When in 1967 we finally arrive on the Centennial-washed streets of Toronto the name dropping gets going real good, but there is interesting information here, if it is true. Certainly, the illustrious folks therein studied, from Dennis Lee, David Godfrey, et al, the originators of the House of Anansi, to the ancillary types on the landscape: Jack McClelland, Leonard Cohen, Margaret Atwood, even George Woodcock, who, like many of the names, has only a secondhand treatment here and not an actual speaking part. One wonders when all these personages will be doing their own books, and how the sagas might well differ from this tome.
To give him his due, Mr. Fetherling has wound a narrative from his life which happens to involve a lot of Canadian publishing from the early days of the smalls. There is the inevitable Eastern bias (what else is new), though there is a short but entertaining side-trip to Vancouver at one point.

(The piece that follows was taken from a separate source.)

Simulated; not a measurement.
{"formula": "Cs3CdBr5", "space_group": "I4/mcm", "property": "large polarons", "method": {"name": "r²SCAN+rVV10, by Fröhlich's model and Feynman's solution of it, from the band masses, the Born charges and the vibrations at Γ, with the response to a field in r²SCAN", "program": "dft", "known_error": "In our tests on six simple semiconductors and halides, the electrons' coupling lay within 20% of the value that follows from measurements in five (listed by Devreese, arXiv:cond-mat/0004497) and was half of it in CuCl (whose measured phonon we took from memory), and holes, edges of d or f bands and compounds of Pb, Bi or Po weren't tested."}, "notes": ["Spin–orbit coupling is left out. Where an edge is made of the levels of Br, other than s levels, it can change that carrier's mass severalfold, and the other values change with the mass.", "Masses are in electron masses, at the polar phonons' energy from each band edge, and α is the Fröhlich coupling. The model leaves out short-range forces, which can trap a carrier whatever its α.", "Here k is in the reciprocal vectors of the cell that is given.", "The remaining notes are on the crystal's structure and ground state.", "The gap of a halide in r²SCAN+rVV10 is typically 25 to 35% too narrow, by our tests."], "caution": "Some of these results are doubtful; see the notes after them.", "structure": {"cell": {"a": 9.419, "c": 15.826}, "sites": [["Cs", "4a", 0, 0, 0.25], ["Cs", "8h", 0.1526, 0.6526, 0], ["Cd", "4b", 0, 0.5, 0.25], ["Br", "4c", 0, 0, 0], ["Br", "16l", 0.155, 0.655, 0.3489]], "relaxed_in": "r²SCAN+rVV10", "starting_structure": "a measured one from the Crystallography Open Database"}, "values": {"electron_frohlich_coupling": null, "electron_polaron_binding_meV": null, "electron_polaron_mass_m_e": null, "hole_frohlich_coupling": null, "hole_polaron_binding_meV": null, "hole_polaron_mass_m_e": null, "mean_longitudinal_polar_phonon_meV": null}, "ground_state": {"method": "r²SCAN+rVV10", "program": "dft", "energy_above_hull_meV_per_atom": 12, "magnetic_order": "none"}, "notes_on_the_results": {"notes": ["A polar vibration is so soft that the coupling depends on small errors in the forces. The lowest polar one lies at 32 cm⁻¹, and its kinetic energy is 64% Br and 33% Cs. Adding (2.5 meV)² to the square of each vibration's energy changes the coupling by more than our limit of 8%.", "ε∞ is 2.90 and ε₀ is 6.61, and 1/ε∞ − 1/ε₀, as a mean over directions, is 0.192. The longitudinal polar modes that screen most lie between 6 and 25 meV. One mean stands for them only roughly. Of all this, only ε∞ counts as a value.", "Electrons, at Γ: the conductivity mass is 0.47, and α uses ⟨√m⟩² = 0.47. Summed over the polar modes, α is 4.54, and with a mean phonon of 12 meV the length √(ħ/2mω) is 25.8 Å. The polaron is bound by 58.7 meV, and its mass is 1.5. None of these numbers for the electrons counts as a value, since they rest on that soft vibration.", "Holes, at the zone-boundary point k = (0.5, 0.5, 0): the conductivity mass is 3.4, and α uses ⟨√m⟩² = 5.0, over 2 bands. Summed over the polar modes, α is 15.16, and with a mean phonon of 12 meV the length √(ħ/2mω) is 8.0 Å. The polaron is bound by 324 meV, and its mass is 14000. With the band's anisotropy, the coupling is taken to add to the polaron's mass as α = 21.83 would in a round band. The bands' mixing, which is left out, would make the polaron heavier. By direction and band, the masses run from about 1.1 to 26 or more, so one mass stands for them only roughly. The polaron's binding and mass are unsure, since so strongly coupled a carrier may well trap itself and hop, which a large polaron's model doesn't describe. None of these numbers for the holes counts as a value, since they rest on that soft vibration, and since in r²SCAN+rVV10 another valley at a point near the zone-boundary point k = (0, 0, 1), or a flat stretch of the band, lies within 0.05 eV of their edge, and the model leaves that out."]}, "run_times": {"this_property": ["r²SCAN+rVV10 finite-difference Γ-point phonons with their ground state (18 atoms, 16 k-points): 32 s on 16 vCPUs (AMD EPYC).", "r²SCAN DFPT permittivity and Born charges with their ground state (18 atoms, 16 k-points, further k-points of its own for the field's response): 12 s on 16 vCPUs (AMD EPYC).", "r²SCAN+rVV10 single point with band energies, 4 runs (18 atoms, 16 k-points): from 11 s (bands at 17 k-points) to 16 s (bands at 49 k-points) on 16 vCPUs (AMD EPYC), summing to 54 s.", "Together these used 26 vCPU-minutes."]}}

Overly sensitive as a young boy, with a pathological stutter, Fetherling comes to Canada in the Sixties and becomes a fixture of the literary arts community. A good read for me, but I lived in those times. It may be less interesting to a different reader, not familiar or antagonistic to that period. The thing that stands out to me is how Fetherling has completely shed his "Americaness" if I can use such a term. He doesn't pine for his American roots, or constantly angst about missing his home as almost all Americans tend to do. He has actually found a way, it seems to embrace the Canadian identity, perhaps better than most natural Canucks...at least from the content of his book. ...a remarkable accomplishment in my view.
a fascinating memoir of the 60s with most of the warts. Curiously it scandalized the publishing industry and was hard to get published, although GF goes out of his way not to say offensive things about friends and acquaintances.